The Bottom of the Barrel

To be honest, I really don’t feel like watching and writing about another horror movie. Don’t get me wrong, I like horror, I am just getting a little burnt out on it lately. Not to mention that most movies in the genre are uninspired pieces of garbage that have no business being viewed by anyone, ever.  To save you from making some of the same mistakes I have, I will be writing a little bit about several movies that you should make a point to steer clear of at all costs.

Ankle Biters

The best thing about Ankle Biters is trying to describe it to you friends. A movie about a town that becomes overrun with midget vampires who are trying to get an ancient sword so that can make regular size could this possibly be anything but amazing? The problem, of course, is production value. Imagine if a 4 year old kid got drunk, grabbed an old VHS video camera and just started running around filming. Do you have that image in your head? Well that still can’t prepare you for how this movie turned out. Most of the time you have to just guess what everyone is talking about because the audio is almost nonexistent. Save yourself the time of watching this movie, and just enjoy the fine tagline instead.

“Three feet tall! Two inch fangs!”


Kids today will hear “Jigsaw” and automatically think of the villain from the Saw movies, but two years before Cary Elwes was hacking off his own leg, the real Jigsaw was making terrible movies. Jigsaw is the story of a group of college art students who are given a very unusual project. They are all given different pieces of a skeleton and must decorate the piece as they see fit. I think each piece is supposed to represent part of the student’s fears, but who can be sure. Like most classes I attended in college, the teacher has the students gather at a bar in the middle of nowhere to present their work. They quickly assemble the newly decorated body, name him Jigsaw, and then set him on fire. Jigsaw ain’t no sucker though, and he comes to life and begins killing the students.

No gore, no nudity, no budget. I at least give the movie credit for having our monster come to life for no good reason. Jigsaw wasn’t struck by lightning, dropped in radioactive material, or covered in the blood of Satan.  Jigsaw just kind of exists. One good point is not enough to erase another wasted evening watching this terrible waste of celluloid.

House of the Devil

Unlike the first two films I wrote about today, this was actually a very well received film. House of the Devil is the story of a young girl, Samantha, who needs money for her new apartment. She sees a sign about a babysitting job and she decides to call. Once at the house she finds out that the job is actually to babysit for a couple’s invalid mother. Samantha tries to back out, but the couple offers her more money, so she takes the job. Then shenanigans occur, demonic rituals take place, blah blah blah.

This film was set in, and painstakingly shot like, the horror films of the early 1980’s. To the filmmaker’s credit, it is freakishly accurate to films of that era. The well crafted visual style is the biggest thing that separates this movie from Jigsaw or Ankle Biters. What House of the Devil has in common with those other two movies is that hardly anything happens. I cannot remember the last time I was as bored watching a movie as when I watched House of the Devil. I mean you would think that at the devil’s house crazy shit would be happening all the time, but it feels more like an evening at Shady Groves Retirement Village.
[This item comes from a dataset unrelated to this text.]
0.1673, 0.6669, 0.5437], ["Ga", 0.3333, 1.0, 0.543], ["Ga", 0.1659, 0.1654, 0.5442], ["Ga", 0.3331, 0.5002, 0.5445], ["Ga", 0.5002, 0.8324, 0.5434], ["Ga", 0.4999, 0.3335, 0.5431], ["Ga", 0.6661, 0.6661, 0.5433], ["Ga", 0.8344, 0.0, 0.5442], ["Ga", 0.6672, 0.1667, 0.5431], ["Ga", 0.8337, 0.5, 0.5432], ["Ga", 0.0008, 0.8343, 0.544], ["Ga", 0.9999, 0.3334, 0.5431], ["N", 0.0, 0.5, 0.5298], ["N", 0.1667, 0.8333, 0.5298], ["N", 0.0, 0.0, 0.5298], ["N", 0.1667, 0.3333, 0.5298], ["N", 0.3333, 0.6667, 0.5298], ["N", 0.3333, 0.1667, 0.5298], ["N", 0.5, 0.5, 0.5298], ["N", 0.6667, 0.8333, 0.5298], ["N", 0.5, 0.0, 0.5298], ["N", 0.6667, 0.3333, 0.5298], ["N", 0.8333, 0.6667, 0.5298], ["N", 0.8333, 0.1667, 0.5298], ["Ga", 0.0, 0.5, 0.4881], ["Ga", 0.1667, 0.8333, 0.4881], ["Ga", 0.0, 0.0, 0.4881], ["Ga", 0.1667, 0.3333, 0.4881], ["Ga", 0.3333, 0.6667, 0.4881], ["Ga", 0.3333, 0.1667, 0.4881], ["Ga", 0.5, 0.5, 0.4881], ["Ga", 0.6667, 0.8333, 0.4881], ["Ga", 0.5, 0.0, 0.4881], ["Ga", 0.6667, 0.3333, 0.4881], ["Ga", 0.8333, 0.6667, 0.4881], ["Ga", 0.8333, 0.1667, 0.4881], ["N", 0.1667, 0.6667, 0.4744], ["N", 0.3333, 1.0, 0.4744], ["N", 0.1667, 0.1667, 0.4744], ["N", 0.3333, 0.5, 0.4744], ["N", 0.5, 0.8333, 0.4744], ["N", 0.5, 0.3333, 0.4744], ["N", 0.6667, 0.6667, 0.4744], ["N", 0.8333, 1.0, 0.4744], ["N", 0.6667, 0.1667, 0.4744], ["N", 0.8333, 0.5, 0.4744], ["N", 0.0, 0.8333, 0.4744], ["N", 1.0, 0.3333, 0.4744], ["Ga", 0.1667, 0.6667, 0.4326], ["Ga", 0.3333, 1.0, 0.4326], ["Ga", 0.1667, 0.1667, 0.4326], ["Ga", 0.3333, 0.5, 0.4326], ["Ga", 0.5, 0.8333, 0.4326], ["Ga", 0.5, 0.3333, 0.4326], ["Ga", 0.6667, 0.6667, 0.4326], ["Ga", 0.8333, 1.0, 0.4326], ["Ga", 0.6667, 0.1667, 0.4326], ["Ga", 0.8333, 0.5, 0.4326], ["Ga", 0.0, 0.8333, 0.4326], ["Ga", 1.0, 0.3333, 0.4326], ["N", 0.0, 0.5, 0.419], ["N", 0.1667, 0.8333, 0.419], ["N", 0.0, 0.0, 0.419], ["N", 0.1667, 0.3333, 0.419], ["N", 0.3333, 0.6667, 0.419], ["N", 0.3333, 0.1667, 0.419], ["N", 0.5, 0.5, 0.419], ["N", 0.6667,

You should probably try and watch at least one of these movies just so you can say you watched it, and as much as it pains me to say it, House of the Devil is probably the best of the three, but that is still a long ways from anything that I would call good. So if you find yourself at a video store this coming Halloween weekend, don’t just blindly pick out a movie because the box looks cool, or the premise sounds interesting. Do your research, or you may get stuck with werewolves in wheelchairs, filmed with someone’s cell phone.